Excerpt: Begin
The Last Few Miles Are the Most Difficult, but the View is Worth It

I disappeared. I disappeared from the blog, I disappeared from work, and I disappeared from everything else for thirteen days. (Thanks to all of you who were kind enough to email me, call me, and direct message me to make sure nothing happened to me!)

A few months ago, I was offered a chance to visit Lhasa, Tibet and Shaghai, China with some friends. While planning our journey, one member of our group noted that, while we were so close to Mt. Everest, we should make the trip to Base Camp 1 at 17,000. We did the research, made the arrangements, and made the trip.

No doubt I will be using what I learned from this trip for some time to come. Some of the pictures I took tell an amazing story. But this metaphor is one of my favorites: the last few miles are often the hardest, but it is the only way to get the view, and the view is worth the effort.

To reach Everest, you have to travel across the Tibetan countryside for days. You literally have to cross over mountains with very little (or nothing) separating you from the edge on a road littered with obstacles like rockslides, livestock, and other drivers to whom lanes mean nothing. Crossing these mountains takes you to elevations almost as high as Basecamp, some as high as 16,600 ft. above sea level. A short walk from the car can leave you breathless, and you can expect to be awakened in the middle of the night gasping, for no other reason than the air is so thin.

Driving to Everest isn’t a trip you can or should make in a single day. To make the trip, you have to allow your body to acclimate to the high altitude. So your journey requires that you stay in the little towns between Lhasa and Mt. Everest for a few days, gradually climbing higher into the altitude. The best hotels you can you find will serve food that, should you be willing to eat it, will likely result in making your trip more difficult. The air quality is poor, and the countryside is dusty, and you’ll know this to be true even standing inside your hotel room.

The best accommodations won’t resemble anything that you are used to, even though the Tibetan people are sweet and generous, and even though they will offer you the best of everything that they have to offer.

alt text for picture of Tibetan Woman

But the last 60 miles is the toughest traveling. Once you leave Shegar, the last small town between you and Everest, you are off paved roads. You’ll travel up and over mountain passes that have never been paved, on roads that switch back dozens of times with nothing between you and the edge. The road is rough, and even the suspension on your four-wheel drive won’t do much to make traveling over the uneven earth easier. In many places, your guide will go completely off the road, knowing that it is both smoother and safer.
Excerpt: End
According to the blog post about traveling to Mt. Everest, which town is the last small one before the mountain?
Information supplied: Begin
Simulation summary

Task: estimate the PET-OMat-S (machine-learned potential) result for ordered Sc0.5In0.5N (Pm, no. 6) (-1.5% uniaxial strain parallel to [100]).
Answer: energy relative to the unstrained structure 2.466 meV/atom and uniaxial stress σ (positive in tension) -4.308 GPa

Q: What does LDA (VWN) give for TaNbP2 (P3m1)?
A: The ⟨v_F⟩ is 2.233 10⁵ m/s.

Q: What does rSCAN give for ordered Zr0.25Hf0.75O2 (C222, no. 21) (remark: doubtful: it includes the strain energy of another functional's geometry)?
A: The heat of formation is -3.77 eV/atom.

Task: estimate the HSE06 result for MgAgAs-type PtTiGe.
Answer: calculated bandgap energy 1.65 eV

Q: What does PBE give for Al10CoMo (R-3, no. 148)?
A: The near-Fermi-level density of states (DOS, window half-width ≈ 0.4 eV) is 0.468 states/eV per atom.

Q: What does PBEsol give for a freestanding sheet of MoO3 (biaxial in-plane strain ε = +1.5%) (remark: doubtful: the result may have an error that comes from the set-up or the analysis)?
A: The CBM effective mass is 0.77 m0.

Q: What does rigid-ion Morse (force field) give for SnGeSi2O8 (Imm2) (+2% biaxial strain in the (010) plane)?
A: The cell volume per atom is 9.8 Å^3/atom.

Q: What does rigid-ion Morse (force field) give for TiSnBa2O6 (P4/mmm, no. 123) (under biaxial strain of -0.8% in the (001) plane)?
A: The energy relative to the unstrained structure is 1.440 meV/atom and the ⟨σ_∥⟩ (tension positive) is -2.183 GPa.

Task: estimate the LAK result for VTi3HfN5 (Cm, no. 8).
Answer: near-Fermi-level density of states (DOS, window half-width ≈ 0.2 eV) 0.377 states/eV per atom

Task: estimate the BLYP result for NiPdCoFe (Pmmm, no. 47) (+3% uniaxial strain parallel to [010]).
Answer: near-Fermi-level density of states (DOS, window half-width ≈ 0.2 eV) 0.736 states/eV per atom, spin polarization ratio near the Fermi energy -63.43 % and largest local spin magnetic moment μ_spin 2.907 μB

Task: estimate the PBEsol result for ZrSiO4 (Cmmm, no. 65).
Answer: lowest optical phonon frequency at Γ (imaginary shown as negative) 133.9 cm⁻¹

Q: What does PBE give for InNaTe2 (I4/mcm, no. 140) (1 GPa)?
A: The CBM effective mass is 0.23 m0.

Q: What does PBE give for MoW5N6 (P-6m2, no. 187)?
A: The near-Fermi-level density of states (DOS, window half-width ≈ 0.4 eV) is 0.527 states/eV per atom.

Experiment gives unstrained La2O3 (P-3m1) an electronic permittivity of 4 (from refractive index squared) and a refractive index of 1.89 (at 2000 nm).
Q: What does PBEsol give for hexagonal La2O3 (P-3m1, no. 164) (under biaxial strain of -3% in the (11-20) plane)?
A: The lowest optical phonon frequency at Γ (imaginary shown as negative) is 109.8 cm⁻¹, the mean electronic dielectric constant ε_∞ is 4.945 and the direction-averaged n(0) is 2.224.

Task: estimate the optB88-vdW result for Bi3Sn2Ag3Au7 (P3m1, no. 156) (6 GPa).
Answer: cell volume per atom 22.2 Å^3/atom

Task: estimate the PET-OMat-S (machine-learned potential) result for B3As3N8 (Pm).
Answer: cell volume per atom 10.0 Å^3/atom

Task: estimate the rev-vdW-DF2 result for a freestanding sheet of NaSbSeTe (uniaxial strain ε_xx = +1.2%, x ∥ shortest lattice vector).
Answer: ionisation energy 5.07 eV

Q: What does PBE+D3(BJ) give for InTe (P63/mmc, no. 194) (under biaxial strain of -3.6% in the (0001) plane)?
A: The out-of-plane strain normal to (0001) is 2.007 %.

Q: What does rigid-ion Morse (force field) give for ordered BaZr0.5Ti0.5O3 (Amm2, no. 38) (under biaxial strain of -1% in the (100) plane) (remark: doubtful)?
A: The cell volume per atom is 13.7 Å^3/atom.

Q: What does PBEsol give for W2CSi (R-3m, no. 166) (4.5 GPa)?
A: The cell volume per atom is 12.3 Å^3/atom.

Q: What does PBEsol give for GeSi3C4 (Pmm2) (remark: without LO-TO splitting)?
A: The top zone-centre optical mode is 849 cm⁻¹.

Q: What does PBEsol give for CdSiN2 (P3m1, no. 156)?
A: The cell volume per atom is 12.1 Å^3/atom.

Task: estimate the PBEsol result for ordered Si0.125Ge0.875 (P-43m, no. 215).
Answer: cell volume per atom 22.6 Å^3/atom

Q: What does vdW-DF2 give for ordered Hf0.25Ti0.75 (Imm2, no. 44) (+2.4% uniaxial strain parallel to [100])?
A: The near-Fermi-level density of states (DOS, window half-width ≈ 0.2 eV) is 1.214 states/eV per atom, the ⟨v_F⟩ is 2.436 10⁵ m/s, the energy relative to the unstrained structure is 3.514 meV/atom and the uniaxial stress σ (positive in tension) is 2.022 GPa.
Information supplied: End
- **Output**:
Shegar